But then, England doesn’t hold the door open. As my awed eyes looked up at buildings from the past, admiring the unique architecture, my tired legs strolled along Oxford’s narrow walkways and unevenly paved streets, climbed up and down stairs or superfluous steps. All this difficulty, for those in wheelchairs and such, for the purpose of preserving old beauty.

Despite all this, I am captivated by the old beauty. This world is resilient, built by brick and stone and weathered by time. I am intrigued by its longevity, tradition, and I hunger for the thoughts born into people who walked these streets.

Despite its faults, England is still beautiful. England is very human. Stunning, awe inspiring, but equally fallible, and simultaneously so… containing multitudes, as humans do, and in more ways than one.

The most compelling argument for Mr. Cook’s Shakespeare conspiracy

In my final year of high school, I took Literature 12 with Mr. Cook, who was a firm believer of a Shakespeare conspiracy. When I say “firm believer,” I mean firm believer: he introduced the idea simply as though it was fact, as if it were common knowledge that “Shakespeare” was actually Edward de Vere, 17th Earl of Oxford. One of Mr. Cook’s biggest qualms with the idea of William Shakespeare having penned “Shakespeare’s” plays and poems was the (alleged) unlikelihood that some small town boy from Stratford-upon-Avon could dream up the politics of the aristocracy or royalty, of foreign countries, far-off places.

Today, I visited Stratford-upon-Avon, supposedly the most convincing piece of evidence that William Shakespeare couldn’t be the father of British English literature, the literary genius that the discipline holds him up to be. You understand how the idea dismantles a great bulk of my academic field: though I am not the most familiar with Shakespeare’s works as far as an English major goes, and I am skeptical of the British white male canon in general, I was eager to make a pilgrimage to Shakespeare’s home.

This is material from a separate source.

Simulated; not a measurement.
{"formula": "Ga3AlN4", "space_group": "Cm", "property": "barrier to an ion's migration", "of": {"ion": "N", "charge": -3, "mechanism": "vacancy", "path": "the easiest that leads in all three directions"}, "method": {"name": "r²SCAN in a supercell, on paths from nudged elastic bands in the learned potential PET-MAD", "program": "The DFT code, with UPET 0.3.1 and ASE 3.30 for the paths"}, "notes": ["The barrier is the least energy, above the lowest form of one isolated vacancy, at which the hops that were found join into one network in three directions. The energy to make the vacancy, its binding to other defects, and zero-point motion are left out.", "The supercell has 72 atoms and repeats every 9.5 Å, with the crystal's lattice held. The vacancy is made by removing N³⁻, against a uniform background charge, so no polaron goes with it. A real vacancy may take a lower charge than that.", "The potential's own values come from structures that the learned potential PET-MAD relaxed and DFT didn't. The potential was trained on r²SCAN, and has no notion of charge.", "An element's sites are numbered in the order in which the structure lists them.", "Fixed settings of the search for hops, unless a run says otherwise: BFGS relaxes the defect's forms to 0.015 eV/Å or for 150 steps, whichever comes first. A band starts with 5 to 9 images between its ends, and has springs of 1 eV/Å² and the improved tangent. FIRE moves it to 0.3 eV/Å or for 25 steps, and then, with its top image climbing and looser limits for the others, to 0.04 eV/Å or for 80 steps. A band that passes a resting place is split there. A top image that hasn't settled is then moved on its own, by BFGS. A hop is given up if its ends relax to other places, if over 0.12 eV/Å is left on its top image, or if an atom jumps over 2.2 Å between images. In a larger cell BFGS relaxes each form and saddle to 0.01 eV/Å or for 110 steps, with a saddle kept from moving along its band. Any band still running 120 minutes into the search is stopped, and so is any relaxation at 180 minutes.", "Fixed settings of DFT's correction of a hop: it takes up to 10 quasi-Newton steps, which start from the potential's force constants and move no atom over 0.2 Å. They end once the next is predicted to change the energy by under 0.02 eV, or 0.06 after the last that is allowed, and that change is added. A saddle whose first forces reach 0.15 eV/Å (rms) is also tested by a step off it, if any step is left.", "The remaining notes are on the crystal's structure and ground state.", "The gap in r²SCAN is typically 20 to 30% too narrow, by our tests."], "caution": "Some of these results are doubtful; see the notes after them.", "structure": {"cell": {"a": 11.647, "b": 3.164, "c": 5.477, "beta": 118.05}, "sites": [["Ga", "2a", 0, 0, 0], ["Ga", "2a", 0.2487, 0, 0.5817], ["Ga", "2a", 0.498, 0, 0.4964], ["Al", "2a", 0.7482, 0, 0.0808], ["N", "2a", 0.1908, 0, 0.1837], ["N", "2a", 0.4379, 0, 0.7712], ["N", "2a", 0.6879, 0, 0.6937], ["N", "2a", 0.9332, 0, 0.2651]], "relaxed_in": "r²SCAN", "starting_structure": "an ordered model of a disordered alloy, made by putting other elements into a structure from the Materials Project or the Crystallography Open Database and relaxing it with the learned potential PET-OMat"}, "values": {"barrier_in_all_three_directions_eV": 3.41, "hops_calculated_in_DFT": [{"between": "N2 and N4", "length_Å": 3.16, "direction": "along ⟨011⟩", "saddle_above_the_lowest_form_eV": 2.69}, {"between": "N2 and N4", "length_Å": 3.17, "direction": "along ⟨011⟩", "saddle_above_the_lowest_form_eV": 2.71}, {"between": "N2 and N3", "length_Å": 3.13, "direction": "in the ac plane", "saddle_above_the_lowest_form_eV": 3.01}, {"between": "N2 and N1", "length_Å": 3.17, "saddle_above_the_lowest_form_eV": 3.24}, {"between": "N3 and N1", "length_Å": 3.1, "direction": "along ⟨011⟩", "saddle_above_the_lowest_form_eV": 3.29}, {"between": "N3 and N1", "length_Å": 3.22, "direction": "along ⟨011⟩", "saddle_above_the_lowest_form_eV": 3.38}, {"between": "N2 and N3", "length_Å": 3.16, "saddle_above_the_lowest_form_eV": 3.41}, {"between": "N4 and N3", "length_Å": 3.09, "direction": "in the ac plane", "saddle_above_the_lowest_form_eV": 3.51}, {"between": "N4 and N1", "length_Å": 3.08, "saddle_above_the_lowest_form_eV": 3.7}, {"between": "N2 and N1", "length_Å": 3.15, "direction": "in the ac plane", "saddle_above_the_lowest_form_eV": 3.78}, {"between": "N4 and N1", "length_Å": 3.23, "direction": "in the ac plane", "saddle_above_the_lowest_form_eV": 4.1}], "energy_above_the_lowest_form_eV": {"N2": 0.0, "N4": 0.33, "N3": 0.47, "N1": 0.94}, "neighbours_of_the_moving_ion": {"at_the_limiting_saddle": "2 Ga at 1.78 to 1.88 Å and 1 Al at 2.32 Å", "nearest_other_atom_there": "N at 2.57 Å", "nearest_Ga_there_had_they_not_moved": "1.48 to 1.79 Å", "nearest_Ga_when_it_is_on_its_lattice_site": "3 at 1.95 Å"}, "by_the_learned_potential_alone": {"barrier_in_all_three_directions_without_size_correction_eV": 5.13, "energies_along_the_limiting_hop_without_size_correction_eV": [0.0, 0.15, 1.58, 3.74, 5.13, 2.84, 0.58], "limiting_hop_bows_by_Å": 0.4}}, "ground_state": {"method": "r²SCAN", "program": "dft", "energy_above_hull_meV_per_atom": 4, "magnetic_order": "none"}, "notes_on_the_results": {"notes": ["As the potential relaxes it in this supercell, without DFT, the vacancy is lowest at N2. It is 0.55 eV higher at N4, 0.58 eV higher at N3 and 1.20 eV higher at N1.", "The barrier isn't corrected for the strain between the defect and its periodic copies, which is often worth 0.1 eV. The potential's correction, from a cell of 288 atoms (14.0 Å), wasn't applied, since the potential is too far from r²SCAN here. By a sum over point charges, the charge's interaction with its copies makes the barrier too high by about 1.4 eV divided by the static permittivity, which wasn't calculated.", "On the potential's vacancy and saddle, r²SCAN found forces of 0.65 eV/Å (rms). Relaxing them in r²SCAN moved atoms by up to 0.60 Å. That took 4 steps for the vacancy and 7 steps for the saddle.", "The easiest path, which crosses the crystal along b, takes 2.69 eV, by a calculation that rests partly on structures which only the potential relaxed.", "The saddle that limits the potential's easiest path in the larger cell lies there at 4.04 eV, against 4.37 eV in the supercell, so the cell's size may matter more than usual. The potential's own barrier is rough, as any over 3 eV is, since a potential learns few cells that are so squeezed.", "In the supercell the potential has 4.37 eV for the saddle that limits its own easiest path, and on the same structures, with no atom moved, a second potential, PET-OMat, has 3.70 eV.", "The search follows a limited number of forms and hops, and can miss a lower path. Of 24 candidate hops, 17 were followed to a saddle."]}, "run_times": {"this_property": ["The learned potential PET-MAD, relaxations and nudged elastic bands for a vacancy's hops (71 atoms, at least 17 paths, minima and saddles relaxed again with 287 atoms): 17 min on 16 vCPUs (AMD EPYC).", "The learned potential PET-MAD, finite-difference Hessian to precondition DFT's steps, 15 runs (71 atoms): 38 to 76 s each on 4 vCPUs, summing to 12 min.", "r²SCAN single point, 126 runs (71 atoms, 1 k-point, charged cell): 11 to 27 s each on 4 vCPUs (AMD EPYC), summing to 35 min.", "Together these used 7.7 vCPU-hours."]}}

Although it is quite a bustling tourist destination now, with shops and cafes and big tour buses rolling through it, the market town’s medieval grid pattern of streets is still preserved, for the most part, meaning that Shakespeare would have little trouble navigating the town if he were to walk through it today.

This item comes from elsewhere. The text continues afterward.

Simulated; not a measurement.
{"formula": "La2(HPO3)3·2H2O", "space_group": "P-1", "property": "effective masses", "method": {"name": "r²SCAN without spin–orbit coupling or phonons, as the bare bands' conductivity masses, averaged over each edge's carriers at 300 K", "program": "The DFT code and BoltzTraP2 26.3.1"}, "notes": ["A carrier's mass is the harmonic mean over directions.", "The distance to the next band is the least at one k-point, among the states within 0.1 eV of the edge.", "A density-of-states mass gives the effective density of states at 300 K, and can lie under the conductivity mass where a band isn't parabolic.", "Values are capped at 50 mₑ. A heavier mass is only rough, and the interpolation's noise can make it far too light.", "Coordinates of k are in the reciprocal axes of the conventional cell.", "The remaining notes are on the crystal's structure and ground state.", "The gap in r²SCAN is typically 20 to 30% too narrow, by our tests."], "caution": "Some of these results are doubtful; see the notes after them.", "values": {"electron_mass_mₑ": "over 50", "electron_masses_by_direction_mₑ": {"at 17° from b": "over 50", "at 15° from [01−1]": "over 50", "at 13° from the normal to the bc plane": "over 50"}, "electron_density_of_states_mass_mₑ": 22, "effective_density_of_conduction_states_at_300_K_per_cm3": 2.6e+21, "conduction_bottom_at": "Γ", "distance_to_the_next_conduction_band_eV": 0.0, "hole_mass_mₑ": 13, "hole_masses_by_direction_mₑ": {"at 10° from the normal to the ab plane": 6.8, "at 9° from [1−10]": 17, "at 12° from [110]": "over 50"}, "hole_density_of_states_mass_mₑ": 14, "effective_density_of_valence_states_at_300_K_per_cm3": 1.3e+21, "valence_top_at": "zone-boundary point k = (0, 0, 0.5)", "distance_to_the_next_valence_band_eV": 0.0}, "structure": {"cell": {"a": 8.2, "b": 8.379, "c": 9.477, "alpha": 62.4, "beta": 68.06, "gamma": 75.33}, "sites": [["La", "2i", 0.0978, 0.0704, 0.1384], ["La", "2i", 0.3098, 0.7227, 0.5094], ["H", "2i", -0.026, 0.4762, 0.8701], ["H", "2i", 0.0671, 0.3905, 0.6113], ["H", "2i", 0.2608, 0.3277, 0.6034], ["H", "2i", 0.1714, 0.6117, 0.964], ["H", "2i", 0.2423, 0.3417, 0.3397], ["H", "2i", 0.4246, 0.5806, 0.1072], ["H", "2i", 0.4587, 0.8757, 0.8391], ["P", "2i", 0.1238, 0.2159, 0.3949], ["P", "2i", 0.3302, 0.9727, 0.7583], ["P", "2i", 0.5069, 0.3259, 0.8399], ["O", "2i", -0.0089, 0.8112, 0.4279], ["O", "2i", -0.0042, 0.7051, 0.7204], ["O", "2i", 0.0646, 0.6402, 0.0406], ["O", "2i", 0.1737, 0.4348, 0.5946], ["O", "2i", 0.1669, 0.0238, 0.884], ["O", "2i", 0.2273, 0.0472, 0.372], ["O", "2i", 0.2722, 0.8461, 0.7142], ["O", "2i", 0.3355, 0.2609, 0.9726], ["O", "2i", 0.3493, 0.8226, 0.1909], ["O", "2i", 0.4087, 0.1412, 0.6109], ["O", "2i", 0.4817, 0.4597, 0.6694]], "relaxed_in": "r²SCAN", "starting_structure": "a calculated one from the Materials Project"}, "ground_state": {"method": "r²SCAN", "program": "dft", "energy_above_hull_meV_per_atom": 31, "magnetic_order": "none"}, "notes_on_the_results": {"notes": ["Electrons, whose edge lies at Γ: 63 mₑ at 17° from b, 88 at 15° from [01−1] and 240 at 13° from the normal to the bc plane, with a harmonic mean of 96. Their density-of-states mass, with all bands and valleys, is 22.3 mₑ. At the edge's own wavevector, the next band lies 0.05 eV higher. Among the states within 0.1 eV of the edge, that vertical distance falls to zero.", "Holes, whose edge lies at the zone-boundary point k = (0, 0, 0.5): 6.85 mₑ at 10° from the normal to the ab plane, 16.8 at 9° from [1−10] and 58 at 12° from [110], with a harmonic mean of 13.5. Their density-of-states mass, with all bands and valleys, is 14.0 mₑ. At the edge's own wavevector, the next band lies 0.01 eV lower. Among the states within 0.1 eV of the edge, that vertical distance falls to zero.", "HSE06 puts the conduction bottom at zone-boundary point k = (0.5, 0, 0.5), so the electrons' masses may differ from these."], "on_the_method": {"known_error": "We have no test on bands as narrow as its electrons' and holes', whose masses depend strongly on the functional, and whose real carriers often hop as small polarons."}}, "run_times": {"this_property": ["r²SCAN single point with band energies, 5 runs (46 atoms, 3×3×3 k-mesh): from 10 s (bands at 1 k-point) to 63 s (bands at 320 k-points) on 16 vCPUs (AMD EPYC), summing to 3.4 min.", "BoltzTraP2, band interpolation and Boltzmann transport (46 atoms, 35 bands, 331 irreducible k-points): 9 s on 4 vCPUs (Intel Xeon).", "Together these used 56 vCPU-minutes."]}}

Far from high street and the Shakespeare Centre, however, it is different. “I like it here… it’s quiet,” my incredibly hospitable host, Tita Ma’an, commented as we walked to Holy Trinity Church and the site of Shakespeare’s grave.

Its oozing Englishness and quiet streets hardly suggest to me an inability to write about royalty or Verona. As we walked back to the Shakespeare Centre, I looked about me at Stratford-upon-Avon and thought: If I grew up in this town, I would enjoy nothing more than imagining thrilling worlds.

This is not to say that I feel like Shakespeare felt stifled in Stratford-on-Avon. When we visited Sherwood Forest later in the day, there was no signal, and all I wanted to do was write; I imagine Shakespeare felt far freer to focus on his writing in his small town than he did in London. More to that point, the houses of the Shakespeare Birthplace Trust (Shakespeare’s birthplace, the garden now planted where his last house once stood, and the home of his eldest daughter) impressed upon me the value of family to William Shakespeare. The immense love, care, and heartbreak of Shakespeare’s family life show themselves in his work. From passionate sonnets to despairing parents who have lost their children, it is clear that life at home inspired Shakespeare as much as imagining Venice and Rome did.

Sitting in a cold Coquitlam classroom, the idea of alternative Shakespeares seemed almost possible. But walking through the streets and homes of Shakespeare’s life, you realize that the man did not need to live his plays to write them, and that beauty does not discriminate. Beauty—even of the simple kind—can beget wondrous beauty.